This theme has a large number of applications, from naval propellers to pump impellers and lends itself to the development of research activities. In particular, with regard to the acoustic characterization of bubble implosion, parametrization is required in numerical solvers, since it necessarily constitutes a term of sub-grid. In the current state of the research, it is known that cavitation produces unsteadiness of the gaseous phase with consequent pressure pulsations and this effect can be reproduced relatively easily. What is yet to be determined and characterized is the pressure peak associated with the explosion of the gas bubbles, and the effect of this peak on the radiated noise. The project includes a part of the study of the problem, a part of the development of a theoretical model and application of this model to archetypal cases of literature and, subsequently, the development of a numerical algorithm for the reproduction of acoustic pressure peaks in CFD models of type Large Eddy Simulation. Finally, the complete model will be applied to the study of problems of relevance in the literature. Implementation will be carried out within the OpenFoam platform.

**Hydroacoustics in presence of variable density flows**

Literature mathematical models have been developed for modelization of the far field noise radiated by marine media (in particular naval propellers or maneuver surfaces of submarines).
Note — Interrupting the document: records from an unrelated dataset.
Relaxed structures: phosphorene on ZrS3

In the stack, the two sheets are strained by up to about 3% to share a cell.

The stack (P44S54Zr18), relaxed in r2SCAN+rVV10:
116
Lattice="10.8946 0 0 -0.0857 15.3306 0 0 0 25.4476" pbc="T T F"
S 2.433 0.103 6.991
S 10.423 1.121 7
S 8.476 1.805 6.991
S 5.572 2.825 6.998
S 3.625 3.509 6.991
S 0.718 4.529 6.998
S 9.666 5.216 6.991
S 6.765 6.233 6.997
S 4.817 6.915 6.991
S 1.911 7.935 6.997
S -0.037 8.618 6.992
S 7.953 9.64 6.998
S 6.004 10.318 6.991
S 3.103 11.347 6.998
S 1.154 12.026 6.991
S 9.148 13.047 6.999
S 7.199 13.728 6.991
S 4.295 14.75 6.998
Zr 3.999 1.466 8.574
Zr 10.04 3.169 8.572
Zr 5.191 4.872 8.572
Zr 0.338 6.575 8.574
Zr 6.381 8.278 8.573
Zr 1.53 9.982 8.572
Zr 7.573 11.684 8.572
Zr 2.72 13.39 8.572
Zr 8.764 15.092 8.574
S 6.425 0.615 9.467
S 1.572 2.318 9.463
S 7.614 4.02 9.467
S 2.765 5.724 9.465
S 8.806 7.426 9.466
S 3.955 9.13 9.466
S 9.998 10.833 9.463
S 5.144 12.537 9.465
S 0.295 14.24 9.467
S 4.594 3.171 10.45
S 6.976 9.982 10.45
S 8.164 13.387 10.449
S 3.315 15.093 10.45
S 9.444 1.465 10.451
S 10.634 4.872 10.45
S 5.784 6.576 10.45
S 0.931 8.282 10.451
S 2.122 11.686 10.45
Zr 0.975 0.618 11.338
Zr 7.019 2.321 11.345
Zr 2.165 4.024 11.341
Zr 8.208 5.724 11.347
Zr 3.355 7.427 11.347
Zr 9.4 9.128 11.344
Zr 4.547 10.832 11.344
Zr 10.59 12.534 11.341
Zr 5.739 14.241 11.339
S 7.386 0.27 12.925
S 5.442 0.959 12.912
S 2.542 1.98 12.911
S 0.592 2.659 12.915
S 8.584 3.682 12.932
S 6.636 4.364 12.925
S 3.728 5.383 12.927
S 1.78 6.063 12.919
S 9.773 7.087 12.931
S 7.828 7.776 12.917
S 4.925 8.792 12.925
S 2.976 9.471 12.928
S 0.067 10.497 12.934
S 9.013 11.177 12.905
S 6.116 12.194 12.912
S 4.17 12.884 12.919
S 1.265 13.907 12.919
S 10.21 14.581 12.912
P 5.938 0.548 16.373
P 8.048 1.187 16.363
P 2.955 1.941 16.376
P 5.066 2.575 16.36
P 10.868 3.336 16.372
P 2.087 3.967 16.362
P 7.893 4.732 16.371
P 10.005 5.362 16.363
P 4.915 6.126 16.367
P 7.026 6.756 16.37
P 1.934 7.522 16.368
P 4.045 8.15 16.371
P 9.851 8.915 16.362
P 1.07 9.546 16.368
P 6.873 10.309 16.359
P 8.986 10.941 16.376
P 3.892 11.7 16.363
P 6.003 12.336 16.374
P 0.912 13.092 16.367
P 3.024 13.729 16.365
P 8.828 14.487 16.363
P 0.047 15.121 16.367
P 0.49 0.553 18.448
P 8.405 1.948 18.446
P 5.425 3.342 18.442
P 7.535 3.969 18.449
P 2.445 4.733 18.442
P 4.555 5.362 18.446
P 10.36 6.126 18.444
P 1.576 6.755 18.446
P 7.383 7.522 18.447
P 9.493 8.149 18.444
P 4.403 8.915 18.448
P 6.513 9.544 18.441
P 1.424 10.308 18.45
P 3.534 10.937 18.444
P 0.557 12.332 18.448
P 8.472 13.726 18.447
P 3.382 14.488 18.448
P 2.6 1.183 18.455
P 10.516 2.577 18.453
P 9.341 11.703 18.455
P 6.362 13.095 18.453
P 5.493 15.118 18.451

It is well known from the scientific literature that when acoustic waves propagate in non-homogeneous media (for example in water columns characterized by vertical variations of temperature and, therefore, of density) they undergo a distortion and a partial reflection in correspondence with regions of density variation. The mathematical models of the hybrid type present in the literature (typically the Ffowcs Williams and Hawkings equation) were developed in the hypothesis of propagation in a homogeneous medium, and, in literature, there is no extension of this equation, or an alternative formulation , able to analyze the propagation of acoustic waves in non-homogeneous media.

The aim of the research project is the formulation of an equation for the propagation of acoustic waves in the presence of flows with variable density, the numerical implementation in CFD solvers of the Large-Eddy Simulation type and the study of physical processes of interest. The ideal candidate has a background in applied mathematics, physics or engineering.